The Power of the Five-Day Workweek

I’m totally astounded at the power the five-day workweek still has over my psyche. I turned down plans to leave town this weekend particularly because, when I’m out of town two or more weekends in a row, my life starts to feel REALLY unbalanced, and I live grocery-less in a squalid apartment just feeling sort of squashed by life (of course, the feeling I had from actually being away those weekends definitely makes up for it — when I’m not in my apartment, I don’t have to worry about how clean — or not clean — it is, nor whether there’s food in the fridge).

So, I stayed in to work. I had to catch up on the money I was earning, and I needed to change my bedding, and I needed to vacuum the cat hair off my carpets before they started looking like those shag carpets that were so popular in the 70s (and yes, I had that kind of carpet in my bedroom growing up, and the creepy thing about them is that the shag hides EVERYTHING and they can go YEARS without being vacuumed).

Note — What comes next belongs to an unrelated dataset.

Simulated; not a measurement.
{"formula": "LiTaO2F2", "space_group": "P2_1/c", "property": "electric field gradients and quadrupole couplings", "method": {"name": "r²SCAN", "program": "dft", "known_error": "In our tests on 74 crystals, 83 quadrupole couplings of various elements lay typically 10% from the measured ones, and within 25% four times in five, though small ones can be far off."}, "notes": ["The gradients are for atoms at rest. Vzz is the tensor's principal value of largest size. A coupling is the size of eQVzz/h, for the isotope's tabulated quadrupole moment Q (Stone, IAEA, INDC(NDS)-0833, 2021). A site's number counts its element's sites in the structure's order.", "Spin–orbit coupling is left out, which can move the gradients at and beside Ta. In our tests it moved some heavy elements' by next to nothing, and Bi's in Bi₂Se₃ by over half.", "The remaining notes are on the crystal's structure and ground state.", "In a wide-gap oxide of Ti, V, Nb, Ta, Mo or W, the gap in r²SCAN is typically 0 to 15% below the measured edge of absorption, by our tests."], "caution": "Some of these results are doubtful; see the notes after them.", "values": {"sites": {"Li": {"Vzz_1e21_V_per_m2": 0.053, "asymmetry": 0.47, "Vzz_axis": "at 37° to its shortest bond (to F)", "isotope": "7Li", "quadrupole_coupling_size_MHz": 0.051, "highest_NQR_line_MHz": 0.026}, "Ta": {"Vzz_1e21_V_per_m2": -16.8, "asymmetry": 0.22, "isotope": "181Ta", "quadrupole_coupling_size_MHz": 1289, "highest_NQR_line_MHz": 275}, "O1": {"Vzz_1e21_V_per_m2": 1.79, "asymmetry": 0.78, "isotope": "17O", "quadrupole_coupling_size_MHz": 1.11, "highest_NQR_line_MHz": 0.305}, "O2": {"Vzz_1e21_V_per_m2": 1.93, "asymmetry": 0.69, "isotope": "17O", "quadrupole_coupling_size_MHz": 1.19, "highest_NQR_line_MHz": 0.333}, "F1": {"Vzz_1e21_V_per_m2": -5.47, "asymmetry": 0.98}, "F2": {"Vzz_1e21_V_per_m2": 5.41, "asymmetry": 0.33}}}, "structure": {"cell": {"a": 7.539, "b": 5.056, "c": 7.286, "beta": 102.2}, "sites": [["Li", "4e", 0.146, 0.2302, 0.3408], ["Ta", "4e", 0.3308, 0.7366, 0.1774], ["O", "4e", 0.3004, 0.6131, 0.9294], ["O", "4e", 0.4465, 0.0739, 0.8001], ["F", "4e", 0.0906, 0.5693, 0.1923], ["F", "4e", 0.1889, 0.0634, 0.0844]], "relaxed_in": "r²SCAN", "starting_structure": "a guess, made by putting other elements into another crystal's structure, and relaxing or resizing it with learned potentials"}, "ground_state": {"method": "r²SCAN", "program": "dft", "energy_above_hull_meV_per_atom": 7, "magnetic_order": "none"}, "notes_on_the_results": {"notes": ["Where the asymmetry is near 1, Vzz's sign and axis say little."]}, "run_times": {"this_property": ["r²SCAN single point with electric field gradients (24 atoms, 150 k-points): 8 s on 16 vCPUs (Intel Xeon)."]}}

OK, so today is Saturday, but theoretically it shouldn’t be very different from any other day to a freelancer. But somehow, I managed to earn more money today than any other day this week AND eat better AND do some laundry, dishes, and housecleaning and write poetry. And somehow, none of it felt as . . . demoralizing? as all that work feels on any weekday. Somehow, I still felt as though I had the “freedom” of a Saturday at my disposal.

Part of it may be that other people aren’t working today, so the rest of the world does slow down a little. Part of it may be that I get WAY better assignments from one of my clients on Saturdays because no one else is working. But whatever it is, I’m going to try to wake up imagining every morning is Saturday.